Question

How do you simplify $ \dfrac{{{x}^{2}}+5x+6}{{{x}^{2}}-4}? $

Answer 1

Hint: To simplify the given expression we will first factorize both the numerator and denominator of the given fractional expression and then we will cancel the common terms of both the numerator and denominator and at last the term which we obtain after canceling will be the simplified form of the given expression.

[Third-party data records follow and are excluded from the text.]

DFT results

Formula	Space group	Case	lab value	Functional	Result
C12H10Li2N4O10	P2_1/m, No. 11	-	-	HSE06	calculated 1L band gap 4.12 eV
Cu3Ga3Te4Se2	C2	neutral Cu vacancy, site 4c at 0.04 0 0.29, Cu-rich	-	r2SCAN+rVV10	defect formation energy 0.08 eV
schafarzikite-type zinc antimonite	-	-	volume = 15.28 Å³/atom (diffraction)	r2SCAN	cell volume per atom 15.6 Å^3/atom
Hf5Ge3(0001)	P6_3/mcm, No. 193	Hf3Ge3 termination above 2 Hf and, on the other side, 2 Hf termination above Hf3Ge3	-	r2SCAN	surface energy averaged over both terminations 1.90 J/m²; average of the principal surface stresses (mean of both faces, tension positive) 2.2 N/m
Ag2GaAlSe4	I-4	Se vacancy	-	DD-RSH-CAM	(2+/0) thermodynamic transition level above the valence band edge 1.01 eV; (2+/0) thermodynamic transition level below the conduction band edge 1.40 eV; (0/1−) thermodynamic transition level above the valence band edge 1.90 eV; (0/1−) thermodynamic transition level below the conduction band edge 0.51 eV; (1−/2−) thermodynamic transition level above the valence band edge 2.41 eV; (1−/2−) thermodynamic transition level below the conduction band edge 0.00 eV
β-moly disilicide(0001)	P6_222, No. 180	MoSi2 termination above MoSi2	-	r2SCAN	Mo surface-atom displacement along the outward normal, referenced to the slab center -0.16 Å; Si surface-atom displacement along the outward normal, referenced to the slab center 0.04 Å
Sr3Ga2O6	I4/mmm	Ga on Sr's site, site 2a at 0 0 0, in the growth that favours it most	-	r2SCAN with HSE06 band edges	defect formation energy at the valence band maximum (q = +1) -0.41 eV; defect formation energy at the valence band maximum (q = 0) 2.42 eV
Nb2ZrC2(011)	Immm, No. 71	Nb termination above C	-	r2SCAN	vacuum work function 3.51 eV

Complete step by step answer:
We can see that the given expression $ \dfrac{{{x}^{2}}+5x+6}{{{x}^{2}}-4} $ has quadratic terms in both the numerator and denominator. So, to simplify the given expression we will first factorize both numerator and denominator and then we will cancel the common term of both the numerator and denominator to simplify it.
So, from numerator of $ \dfrac{{{x}^{2}}+5x+6}{{{x}^{2}}-4} $ , we have:
 $ \Rightarrow {{x}^{2}}+5x+6 $
Now, we will factorize it using middle term split:
From the method of middle term split, we know that the middle terms (i.e. term that has degree 1) can be divided into two-term such that the sum of their coefficient is equal to the coefficient of x term, and the product of them is equal to constant in the term in the given polynomial.
So, we can split middle terms 5x as (3x, 2x) as sum of (3x + 2x) = 5x and product of coefficient of 3x and 2x i.e. 6 is equal to constant term in the polynomial $ {{x}^{2}}+5x+6 $ .
 $ \begin{align}
  & \Rightarrow {{x}^{2}}+5x+6 \\
 & \Rightarrow {{x}^{2}}+3x+2x+6 \\
\end{align} $
Now, we will take ‘x’ as common from the first two term and ‘2’ from the last two term, then we will get:
 $ \begin{align}
  & \Rightarrow {{x}^{2}}+3x+2x+6 \\
 & \Rightarrow x\left( x+3 \right)+2\left( x+3 \right) \\
\end{align} $
Now, since we can see that $ \left( x+3 \right) $ is common in both the term so we will take it as common:
 $ \begin{align}
  & \Rightarrow x\left( x+3 \right)+2\left( x+3 \right) \\
 & \Rightarrow \left( x+3 \right)\left( x+2 \right) \\
\end{align} $
Now, we cannot further factorize it, so factor of $ {{x}^{2}}+5x+6 $ is $ \left( x+3 \right)\left( x+2 \right) $ .
Now, from denominator of $ \dfrac{{{x}^{2}}+5x+6}{{{x}^{2}}-4} $ , we have:
 $ \Rightarrow {{x}^{2}}-4 $
Now, we will factorize $ {{x}^{2}}-4 $ and find all its factors.
We can write $ {{x}^{2}}-4 $ as:
 $ \Rightarrow {{x}^{2}}-{{2}^{2}} $
Since, we know that $ \left( {{a}^{2}}-{{b}^{2}} \right)=\left( a-b \right)\left( a+b \right) $
So, we can write $ {{x}^{2}}-{{2}^{2}} $ as:
 $ \Rightarrow {{x}^{2}}-{{2}^{2}}=\left( x-2 \right)\left( x+2 \right) $
So, the factor of $ {{x}^{2}}-4 $ is $ \left( x-2 \right)\left( x+2 \right) $ .
Thus, we can write $ \dfrac{{{x}^{2}}+5x+6}{{{x}^{2}}-4} $ as $ \dfrac{\left( x+3 \right)\left( x+2 \right)}{\left( x-2 \right)\left( x+2 \right)} $ .
We can see that $ \left( x+2 \right) $ is common to both numerator and denominator, so we will cancel it, and then we will get:
 $ \Rightarrow \dfrac{{{x}^{2}}+5x+6}{{{x}^{2}}-4}=\dfrac{\left( x+3 \right)\left( x+2 \right)}{\left( x-2 \right)\left( x+2 \right)} $
 $ \Rightarrow \dfrac{\left( x+3 \right)}{\left( x-2 \right)} $
Hence, simplified form of $ \dfrac{{{x}^{2}}+5x+6}{{{x}^{2}}-4} $ is $ \left( \dfrac{x+3}{x-2} \right) $ .This is our required solution.

Note:
Students are required to note that we can also factorize a quadratic polynomial by first finding the roots of the given quadratic polynomial by equating it to zero and we will use the formula $ x=\dfrac{-b\pm \sqrt{{{b}^{2}}-4ac}}{2a} $ to find the roots and let us suppose that roots of quadratic equation are $ \alpha ,\beta $ , then factor of the quadratic polynomial is $ \left( x-\alpha \right)\left( x-\beta \right) $ .